Hubard Gallery

Circa 1831-32

SOLD

Following the initial success of the Hubard Gallery, its founder Mr W. C. Smith went on to employ other artists with varying abilities and styles though they were rarely, if ever, credited for their work. This is an example of a silhouette from that period. It shows a more mature lady wearing a wide-sleeved dress buckled at the waist and with a double frill-edged pèlerine. Her curled hair is just visible under her frilly Babet cap that is tied under chin.

The silhouette is presented in the original bird’s eye maple frame with a gilt slip. The frame is backed with the Gallery’s trade label no. 5 which was in use during 1831-1832. According to newspaper advertisements, the Gallery was based in Oxford during most of 1831 and in Cambridge during 1832.
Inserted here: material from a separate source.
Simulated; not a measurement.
{"formula": "CuSbSe2", "space_group": "Pnma", "property": "doping limits", "method": {"name": "r²SCAN+rVV10 supercells of the charged native defects, at one k-point, corrected for their size, and set against HSE06's band edges", "program": "VASP 6.6.1, with our DFT code for the band edges and the permittivity, and pydefect 0.10.1 for the correction", "known_error": "Where two crystals' limits differed by 0.75 eV or more, the one with the lower value had reached the higher measured carrier density in 26 of 26 p-type pairs, mostly against three oxides, and 36 of 47 n-type ones, and in wide gaps the limits can be too hopeful by 0.7 eV or more."}, "notes": ["The limits are from vacancies of Cu, Sb and Se; interstitial Cu, Sb and Se; the antisites Se on Cu, Se on Sb, Cu on Se, Sb on Cu, Cu on Sb and Sb on Se. Net charges are in brackets, with any spin. With its electrons paired, each is taken at its usual charges, or, if it has none, at growing charges of both signs, up to one that is too great for it, and beyond 4 only as far as its ions' full charges lead. Unpaired electrons are tried where one of those states has a level for them. A listed state needn't be the defect's stable one anywhere in the gap, and at a high charge may include carriers that the host traps beside it. The supercell has 64 atoms, and its images lie 10.2 Å apart. There, at one mean-value k-point, away from Γ, VASP relaxed 48 defect structures with PBEsol, and then, with r²SCAN+rVV10, each defect's best at each charge that it held. A relaxation stops, often at its first step in the second functional, once it is predicted to gain under 4 meV more in the first or 8 meV in the second, and that gain is counted. One that runs out of steps may have up to 50 meV left. The size correction (after Kumagai and Oba) uses a static permittivity of 16 to 55 by axis.", "A limit is the Fermi level at which the first of these native defects costs nothing, and says nothing of whether a dopant dissolves or is shallow.", "The remaining notes are on the crystal's structure and ground state.", "r²SCAN+rVV10 puts Cu's and Ag's filled d levels too high, so such a compound's gap is typically 0.6 to 1.1 eV too narrow, and can close."], "structure": {"cell": {"a": 6.347, "b": 3.969, "c": 14.923}, "sites": [["Cu", "4c", 0.2462, 0.25, 0.1716], ["Sb", "4c", 0.2749, 0.25, 0.9404], ["Se", "4c", 0.1213, 0.25, 0.3236], ["Se", "4c", 0.3756, 0.25, 0.5972]], "relaxed_in": "r²SCAN+rVV10", "starting_structure": "a calculated one from the Materials Project"}, "values": {"host_band_gap_eV": 1.21, "p_type_limit_above_valence_band_eV": -0.23, "n_type_limit_below_conduction_band_eV": 0.51, "growth_for_these_limits": "the best for each doping"}, "ground_state": {"method": "r²SCAN+rVV10", "program": "our DFT code", "energy_above_hull_meV_per_atom": 0, "magnetic_order": "none"}, "notes_on_the_results": {"notes": ["Aligned by the mean electrostatic potential, HSE06's valence-band top lies 0.41 eV below r²SCAN+rVV10's, and its conduction-band bottom 0.09 eV above r²SCAN+rVV10's, whose gap is 0.70 eV with the supercell's settings. These values leave out spin–orbit coupling, which narrows the ground state's gap by 0.04 eV. The chemical potentials are bounded by the crystal's competing phases, calculated in our DFT code with r²SCAN+rVV10 at 0 K. Any lower form of its own formula is ignored.", "p-type limit: −0.23 eV, counted from the valence-band top into the gap, and so inside the band. Only with the Fermi level there would interstitial Sb (3+) cost nothing. By HSE06's edges that is too near the edge to tell whether p-type doping is hindered. This is in the growth that favours p-type doping most, with chemical potentials, counted from the elements at 0 K, of −0.14 eV for Cu, −0.34 eV for Sb and −0.25 eV for Se, in equilibrium with solid Cu₃Se₂ from the Materials Project and solid Sb₂Se₃ from the Materials Project.", "In that growth, with the Fermi level at the valence-band top, the formation energies, in the order in which the donors would pin it, are 0.68 eV for interstitial Sb (3+), 0.33 eV for interstitial Cu (+), 0.94 eV for Sb on Cu (2+), 1.04 eV for the Se vacancy (2+), 0.98 eV for Se on Sb (+), 1.60 eV for Se on Cu (+) and 1.65 eV for Cu on Se (+). Interstitial Sb (3+) has 4 Cu at 2.67 to 3.07 Å and 6 Se at 2.81 to 3.12 Å.", "n-type limit: 0.51 eV, counted from the conduction-band bottom into the gap. With the Fermi level there, the Cu vacancy (−) costs nothing. This is in the growth that favours n-type doping most, with chemical potentials, counted from the elements at 0 K, of 0.00 eV for Cu, 0.00 eV for Sb and −0.49 eV for Se, in equilibrium with elemental Cu and elemental Sb.", "In that growth, with the Fermi level at the conduction-band bottom, the formation energies, in the order in which the acceptors would pin it, are −0.51 eV for the Cu vacancy (−), −0.79 eV for Cu on Sb (2−), −0.84 eV for the Sb vacancy (3−), 0.01 eV for Sb on Se (−), 0.88 eV for Cu on Se (4−, spin 1/2), 0.25 eV for Cu on Sb (−, spin 1/2), 0.88 eV for Cu on Se (3−), 1.49 eV for interstitial Se (2−), 1.46 eV for Cu on Se (−) and 2.35 eV for interstitial Se (−, spin 1/2). Around the Cu vacancy (−), its 4 nearest Se (at first 2.40 Å away) move about 0.05 Å inwards.", "Interstitial Sb (5+), interstitial Sb (4+), Se on Cu (3+), Se on Cu (2+), Cu on Se (3+), Cu on Se (2+), Sb on Cu (4+) and Sb on Cu (3+) are left out, since each doesn't hold that charge here, and takes electrons from the valence band or from distant atoms. The Se vacancy (2−) and the Se vacancy (−) are left out, since each doesn't hold that charge here, and gives electrons to the conduction band or to distant atoms. Whether a defect holds a charge was tested only in PBEsol or r²SCAN, so a state that is left out might be held with the Fermi level between r²SCAN's band edge and HSE06's. The p-type limit lies beyond r²SCAN's own band edge, so such a state could pin the Fermi level sooner. A hole or an electron in a wide orbital that is made of a band's own states is taken to move with that band's edge from r²SCAN to HSE06. The formation energies above include that change, which is 0.41 eV for interstitial Se (−, spin 1/2), 0.09 eV for Cu on Se (4−, spin 1/2) and 0.41 eV for Cu on Sb (−, spin 1/2)."]}, "run_times": {"this_property": ["Our DFT code, r²SCAN single point, 2 runs (16 atoms): 11 s (24 k-points) and 31 s (112 k-points) on 4 vCPUs (AMD EPYC).", "Our DFT code, r²SCAN single point with band energies, 3 runs (16 atoms, 72 k-points): from 9 s (bands at 32 k-points) to 17 s (bands at 95 k-points) on 16 vCPUs (AMD EPYC), summing to 36 s.", "Our DFT code, r²SCAN single point with band energies, 2 runs (16 atoms): 22 s (72 k-points, bands at 6 k-points) and 24 s (64 k-points, bands at 4 k-points) on 4 vCPUs (AMD EPYC).", "Our DFT code, HSE06 single point with band energies (16 atoms, 64 k-points, bands at 3 k-points): 3.3 min on 32 vCPUs (AMD EPYC).", "Our DFT code, HSE06 single point (16 atoms, 64 k-points): 2.2 min on 32 vCPUs (AMD EPYC).", "Our DFT code, r²SCAN DFPT Γ-point phonons, permittivity and Born charges with their ground state (16 atoms, 72 k-points, 200-point k-mesh for the density and further k-points of its own for the field's response): 6.0 min on 16 vCPUs (AMD EPYC).", "pydefect, finite-size charge corrections, 65 runs: 2 to 3 s each on 4 vCPUs, summing to 2.9 min.", "Its runs, timed or not, include those on the perfect crystal, and any on an element, but not those behind its hull of competing phases."]}}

By 1838, the management of the Hubard Gallery was taken over by Mr E. Parker who ran an advertisement in The Royal Leamington Spa Courier and Warwickshire Standard (December 1838) that challenged rival silhouettist Charles Barber “to repeat his aspersions on the Hubard Gallery”. Quite what the dispute was about is unclear but it had certainly been escalated by the throwing of a large stone “through the window over the shutters in to the Hubard Gallery, at a printed paper, containing the word Papyrotomia &c, which did considerable damage”. Never a dull moment in the world of silhouette cutting it would seem!